Tuesday, November 19, 2019

Growing Official Intolerance in Russia Fraught with Dangers, Including Possibility of Global War, Yerofeyev Says

Paul Goble

            Staunton, November 16 – Today, as every year since 1995, the world marks the International Day of Tolerance, a value shared by many peoples and cultures throughout history, Viktor Yerofeyev says. But unfortunately, it now divides the democratic world where it is a core value from authoritarian regimes like Russia which view it with suspicion and hostility.

            There are very few states in the world which proclaim their opposition to tolerance, the Russian writer says. North Korea is one. But there are many more authoritarian ones that in fact promote intolerance while denying they are doing so (dw.com/ru/виктор-ерофеев-чужда-ли-россии-культура-толерантности/a-51252369).

                Russia is among them, he continues, and is moving toward being among those states “which assert their national sovereign truth and do not really accept the values of tolerance.”  In this, they place themselves at odds with the West and thus open the door to “a fundamental conflict of the two systems, something fraught with catastrophes up to and including global war.”

            Historically, Yerofeyev says, tolerance has not been highly valued by Russians. “It is associated with weakness, ‘rotten’ compromises and the surrender of the position that ‘he who is not for us is against us.” Despite that, “many young people, the middle class, artists, scholars, and opposition groups share the principles of tolerance.”

             What is especially disturbing is that intolerance of others is growing at the official level. “Even in Brezhnev’s Soviet Union, the official ideology was more restrained because in the West, from the point of view of Marxism, lived not only ideological enemies but also workers and peasants who were brothers in terms of mentality.”

            The West has its problems with tolerance, of course; but they are different.

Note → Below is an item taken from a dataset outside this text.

{"formula": "SnGeSiO6", "sg": "Cc, no. 9", "xc": "DFT-r2SCAN", "remark": "doubtful", "hole conductivity effective mass (directional harmonic mean) [m₀]": 3.587}
{"formula": "Nb2Si3C3Sn2", "sg": "P3m1, no. 156", "xc": "DFT-PBEsol", "calculated energy gap [eV]": 0.0}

There is the paradox of intolerance of intolerance, including arguments about its limits, and the danger that when it is insisted upon at all costs, it can become “repressive tolerance,” destroying the very values it is supposed to promote.

            “In Moscow,” Yerofeyev concludes, “the Center for Tolerance at the European Museum promote free dialogues about tolerance. They are what is needed for the future of Russia. Indeed, tolerance by itself will become the symbol of changes when and if, God willing, they take place.”